DTW Gala Welcomes a New Era

December 6, 2010

Oooh that was fun last night! We saw the most delicious dances and heard the shortest speeches. And we celebrated Dance Theater Workshop, the old (click here for our story on DTW in the early days and how it evolved) as well as the new.


Artistic director Carla Peterson spoke eloquently about DTW’s mission to nurture dance artists at the beginning of their careers. Bill T. Jones, who was in the audience and who will be merging his company with DTW (click here if you missed that bit of news) knows all about this. Some of his earliest works were done at DTW (mine too). So the merger bodes well for the future of DTW, or rather, in its new incarnation, New York Live Arts.


On to the dances. David Parker and the Bang Group’s Bang, from his first performance on Fresh Tracks, was wonderfully thuddy. Like a pair of kindergarteners making trouble at naptime, Jeffrey Kazin and Nic Petry went from just banging on the floor to an intertwined duet in glorious awkwardness. Their blunt movement worried us just enough to wonder: Would one of them clunk a head on the floor hard enough to cause damage? Were those kisses on the hands (each other’s and their own) affectionate or slapstick? Like all of Parker’s work, the rhythms were part of the fun. Fittingly, this gala honored both Fresh Tracks and David Parker.


Ellis Wood is the Julia Roberts of downtown. She’s gorgeous, expressive, luscious, and lit from within. In MOM, an excerpt of a larger solo, she dips and toddles; her deep plié seeps into the floor. Then she suddenly re-arranges as though she just thought of something she’d like her child to take to school. She wallows in her own defiance and then, with a flick of the elbow, lightens up, laughing at herself from within.

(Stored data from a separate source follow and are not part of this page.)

Relaxed structures: IrSbS

In IrSbS, every S atom was replaced by Se or Te. Each began in the structure of IrSbS, and the atoms and the lattice relaxed within its symmetry.

IrSbS (Pca21), relaxed in PBEsol (VASP):
{"group": "Pca2_1", "cell": {"a": 6.034, "b": 6.022, "c": 6.032}, "sites": [["Ir", "4a", 0.0128, 0.2312, 0.9987], ["S", "4a", 0.1184, 0.1256, 0.6217], ["Sb", "4a", 0.1213, 0.6338, 0.8818]]}

IrSbSe (Pca21), relaxed in PBEsol (VASP):
{"group": "Pca2_1", "cell": {"a": 6.19, "b": 6.185, "c": 6.185}, "sites": [["Ir", "4a", 0.0049, 0.242, 0.001], ["Sb", "4a", 0.1245, 0.6274, 0.8778], ["Se", "4a", 0.1215, 0.1261, 0.6235]]}

IrSbSe (Pca21), held on the lattice of IrSbS, relaxed in PBEsol (VASP):
{"group": "Pca2_1", "cell": {"a": 6.034, "b": 6.022, "c": 6.032}, "sites": [["Ir", "4a", 0.007, 0.2397, 0.0006], ["Sb", "4a", 0.1256, 0.6273, 0.8774], ["Se", "4a", 0.1213, 0.1261, 0.6242]]}
Relaxed structures: Ti3Ir3GeSi2

Biaxial strain was applied to Ti3Ir3GeSi2 in the (0001) plane. Positive strain is tensile. The atoms and the rest of the lattice relaxed, so that the only stress is the imposed one.

Ti3Ir3GeSi2 (P-6), -2% biaxial strain in the (0001) plane, relaxed in PBEsol (VASP):
{"group": "P3", "cell": {"a": 6.202, "c": 3.826}, "sites": [["Ge", "1a", 0, 0, 0.9999], ["Ir", "3d", 0.4218, 0.0802, 0.0001], ["Si", "1b", "1/3", "2/3", 0.9999], ["Si", "1c", "2/3", "1/3", 0.5001], ["Ti", "3d", 0.0952, 0.755, 0.5]]}

Ti3Ir3GeSi2 (P-6), -1% biaxial strain in the (0001) plane, relaxed in PBEsol (VASP):
{"group": "P3", "cell": {"a": 6.266, "c": 3.792}, "sites": [["Ge", "1a", 0, 0, 0.9999], ["Ir", "3d", 0.4221, 0.0804, 0.0001], ["Si", "1b", "1/3", "2/3", 0.9999], ["Si", "1c", "2/3", "1/3", 0.5001], ["Ti", "3d", 0.0935, 0.7527, 0.4999]]}

Ti3Ir3GeSi2 (P-6), +1% biaxial strain in the (0001) plane, relaxed in PBEsol (VASP):
{"group": "P3", "cell": {"a": 6.392, "c": 3.725}, "sites": [["Ge", "1a", 0, 0, 0.001], ["Ir", "3d", 0.4226, 0.0807, 0.999], ["Si", "1b", "1/3", "2/3", 0.0008], ["Si", "1c", "2/3", "1/3", 0.499], ["Ti", "3d", 0.0901, 0.7485, 0.5007]]}

Ti3Ir3GeSi2 (P-6), +2% biaxial strain in the (0001) plane, relaxed in PBEsol (VASP):
{"group": "P3", "cell": {"a": 6.456, "c": 3.691}, "sites": [["Ge", "1a", 0, 0, 0.0187], ["Ir", "3d", 0.4225, 0.0803, 0.9803], ["Si", "1b", "1/3", "2/3", 0.0152], ["Si", "1c", "2/3", "1/3", 0.4811], ["Ti", "3d", 0.0876, 0.746, 0.5147]]}

Ti3Ir3GeSi2 (P-6), +2% biaxial strain in the (0001) plane, other dimensions held, relaxed in PBEsol (VASP):
{"group": "P3", "cell": {"a": 6.456, "c": 3.758}, "sites": [["Ge", "1a", 0, 0, 0.0009], ["Ir", "3d", 0.4232, 0.0808, 0.9991], ["Si", "1b", "1/3", "2/3", 0.0007], ["Si", "1c", "2/3", "1/3", 0.4991], ["Ti", "3d", 0.0905, 0.748, 0.5007]]}
Relaxed structures: GaAs/In0.25Al0.125Ga0.625As0.875P0.125 on GaAs(001)

Each layer is strained to the substrate's lattice, and an alloy is one quasirandom cell.

Bulk In0.25Al0.125Ga0.625As0.875P0.125, strained in its (001) plane (2 Al, 14 As, 10 Ga, 4 In and 2 P atoms), relaxed in r2SCAN+rVV10:
32
Lattice="7.9917 0 0 0 7.9917 0 0 0 11.6258" pbc="T T T"
Ga 4.014 4.019 0.723
In 7.985 3.97 0.747
In 0.037 0.023 0.791
Ga 3.98 7.964 0.759
P 2.123 7.984 2.233
As 5.89 0.005 2.252
As 2.103 4.001 2.252
As 5.899 3.991 2.271
Ga 2.064 1.941 3.608
Ga 5.942 1.985 3.647
Al 2.047 6.05 3.615
Ga 5.943 6.007 3.663
As 0 1.902 4.964
As 0.009 6.094 4.984
As 4.006 1.992 5.104
As 3.982 5.997 5.123
Ga 4.009 0.011 6.521
Al 7.964 0.009 6.509
Ga 4.007 3.983 6.517
In 7.969 3.991 6.511
As 2.003 0.08 7.887
As 2.101 3.916 7.979
As 5.968 7.982 7.981
As 5.878 4.01 8.07
Ga 2.057 1.976 9.412
Ga 5.94 1.975 9.43
In 2.088 6.018 9.463
Ga 5.884 6.022 9.483
As 0.013 1.984 10.728
As 7.896 6.007 10.821
As 3.992 1.974 10.937
P 4.074 6.012 11.028

A superlattice of the two layers (3 Al, 45 As, 39 Ga, 6 In and 3 P atoms), relaxed in r2SCAN:
96
Lattice="7.9917 0 0 0 7.9917 0 0 0 34.3926" pbc="T T T"
Ga 0.006 -0.001 0.669
Ga 0.018 3.994 0.662
Ga 3.986 3.999 0.712
Ga 3.996 7.986 0.73
As 6.012 0.001 2.106
As 1.989 3.997 2.115
As 6.01 3.994 2.087
As 1.986 7.99 2.116
Ga 1.993 1.997 3.525
Ga 6.004 2 3.514
Ga 1.992 5.994 3.527
Ga 6.005 5.99 3.512
As 0 1.999 4.938
As 4.001 1.999 4.927
As 4.002 5.992 4.926
As 7.991 5.992 4.939
Ga 0 0 6.347
Ga 4 -0.001 6.344
Ga 0.001 3.995 6.349
Ga 3.999 3.996 6.345
As 1.998 0 7.757
As 5.998 0 7.759
As 1.998 3.996 7.758
As 5.997 3.996 7.759
Ga 1.994 1.998 9.171
Ga 6 1.998 9.17
Ga 1.994 5.993 9.171
Ga 6 5.994 9.17
As 0 1.998 10.597
As 3.999 1.999 10.568
As 0 5.993 10.598
As 3.999 5.993 10.567
Ga 0 0.001 12.017
Ga 3.998 -0.001 11.97
Ga 4.001 3.996 11.976
Ga 7.988 3.995 12.02
As 2.026 0.001 13.402
As 5.967 0.001 13.408
As 2.024 3.995 13.4
As 5.969 3.996 13.423
Ga 2.042 2 14.815
Ga 5.949 1.99 14.834
Ga 2.038 5.992 14.81
Ga 5.953 6.002 14.833
As 0.009 1.986 16.137
As 0.011 6.004 16.136
As 3.986 1.996 16.319
As 3.982 5.996 16.314
In 0.008 3.995 17.744
Ga 3.989 3.997 17.748
In 0.05 0 17.782
Ga 3.95 7.99 17.757
As 5.887 7.985 19.225
As 2.092 3.998 19.281
As 5.903 4.005 19.258
P 2.114 7.991 19.251
Ga 2.052 1.94 20.626
Ga 5.946 1.984 20.625
Al 2.046 6.053 20.626
Ga 5.937 6.011 20.661
As 7.979 1.902 21.971
As 0.003 6.098 21.985
As 4.013 1.992 22.096
As 3.982 5.999 22.125
Ga 4.01 0.014 23.518
Al 7.96 0.009 23.51
Ga 4.009 3.981 23.514
In 7.965 3.994 23.513
As 2.003 0.081 24.882
As 2.103 3.917 24.978
As 5.966 7.981 24.979
As 5.875 4.011 25.072
Ga 2.059 1.974 26.41
Ga 5.938 1.972 26.426
In 2.088 6.021 26.463
Ga 5.882 6.025 26.484
As 0.011 1.981 27.72
As 7.893 6.008 27.819
As 3.994 1.967 27.937
P 4.075 6.02 28.033
Ga 4.019 4.017 29.339
In 0.033 0.026 29.412
In 7.982 3.966 29.363
Ga 3.986 7.967 29.406
As 5.907 0.013 30.903
As 2.105 4 30.853
As 5.899 3.982 30.89
P 2.108 7.985 30.862
Ga 2.051 1.952 32.221
Al 2.036 6.036 32.224
Ga 5.953 1.999 32.303
Ga 5.962 5.992 32.284
As 0.024 1.995 33.628
As 0.019 5.995 33.63
As 3.98 1.989 33.723
As 3.98 6 33.705
Relaxed surfaces of Gd3ZnO (Pm-3m)

Miller indices refer to the conventional cell with roughly a = 4.8 Å. A slab's termination, or an adsorbate's site, needn't be the most stable one. Unless it was free, the lattice is the bulk crystal's, which may come from another functional.

A (100) slab with H added as an adsorbate (Gd12HO4Zn4, net moment 1.9 μB), relaxed in RPBE with the first 10 atoms held:
21
Lattice="4.8492 4.8492 0 -4.8492 4.8492 0 0 0 22.6806" pbc="T T F"
Gd -2.425 2.425 6.439
Gd 2.425 2.425 6.439
Zn 0 0 6.943
Zn 0 4.849 6.943
O -2.425 2.425 8.863
Gd 0 2.425 8.877
O 2.425 2.425 8.863
Gd -2.425 4.849 8.877
Gd 2.425 4.849 8.877
Gd 0 7.274 8.877
Zn 0 4.832 11.235
Zn 0 9.652 11.212
Gd -2.391 7.289 11.369
Gd 2.391 7.289 11.369
O -2.401 7.213 13.71
O 2.401 7.213 13.71
Gd 0 1.769 13.804
Gd -1.761 4.837 13.879
Gd 1.761 4.837 13.879
Gd 0 7.874 13.909
H 0 3.767 14.923

A (100) slab with OH added as an adsorbate (Gd12HO5Zn4, net moment 1.9 μB), relaxed in RPBE with the first 10 atoms held:
22
Lattice="4.8492 4.8492 0 -4.8492 4.8492 0 0 0 22.6806" pbc="T T F"
Gd -2.425 2.425 6.439
Gd 2.425 2.425 6.439
Zn 0 0 6.943
Zn 0 4.849 6.943
O -2.425 2.425 8.863
Gd 0 2.425 8.877
O 2.425 2.425 8.863
Gd -2.425 4.849 8.877
Gd 2.425 4.849 8.877
Gd 0 7.274 8.877
Zn 0.001 4.864 11.197
Zn -0.004 0.014 11.26
Gd -2.372 7.286 11.366
Gd 2.366 7.293 11.366
O -2.442 7.231 13.688
O 2.435 7.228 13.687
Gd -0.003 3.086 13.767
Gd -3.081 4.909 13.923
Gd 3.075 4.905 13.915
Gd 0 6.669 13.939
O -0.004 8.645 15.249
H -0.005 8.71 16.219

Relaxed structures from a DFT study of gaseous tBuOH; name: tert-butanol

They can include metastable forms and fragments. An ion may have rearranged or come apart. Learned potentials proposed many of the starting structures.

The neutral form of the molecule with SMILES CC(C)(C)O (4 C, 10 H and 1 O atoms, singlet), relaxed in ωB97X-D3(BJ):
15
pbc="F F F"
C -0.418 1.464 -0.011
C -0.15 -0.028 -0.188
C -0.563 -0.807 1.065
C 1.322 -0.281 -0.525
O -0.974 -0.428 -1.296
H 0.173 1.871 0.824
H -1.485 1.637 0.195
H -0.152 2.009 -0.93
H -1.629 -0.643 1.281
H -0.401 -1.889 0.923
H 0.026 -0.491 1.941
H 1.506 -1.357 -0.686
H 1.6 0.258 -1.444
H 1.98 0.054 0.292
H -0.836 -1.371 -1.443

The cation of the molecule with SMILES CC(C)(C)O (4 C, 10 H and 1 O atoms, charge +1, doublet), relaxed in ωB97X-D3(BJ):
15
pbc="F F F"
C -0.403 1.494 -0.038
C -0.302 -0.01 -0.171
C -0.565 -0.865 1.049
C 1.443 -0.271 -0.544
O -0.846 -0.435 -1.324
H 0.226 1.862 0.784
H -1.457 1.721 0.196
H -0.142 2.004 -0.975
H -1.626 -0.729 1.323
H -0.383 -1.934 0.86
H 0.052 -0.541 1.898
H 1.548 -1.354 -0.669
H 1.624 0.312 -1.452
H 1.899 0.132 0.369
H -1.067 -1.386 -1.305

David Neumann and Doug Elkins’ Testosterone Diversion is as hilarious as its title. They bumble along in their knit caps, tripping, doing soft double takes. When they start dancing—they are both terrific movers—it’s still funny but beautiful too. In their hip hop language, Neumann ripples his arms as fluidly as any swan queen, and Elkins shakes his belly like a hip hop Santa. We ate it up.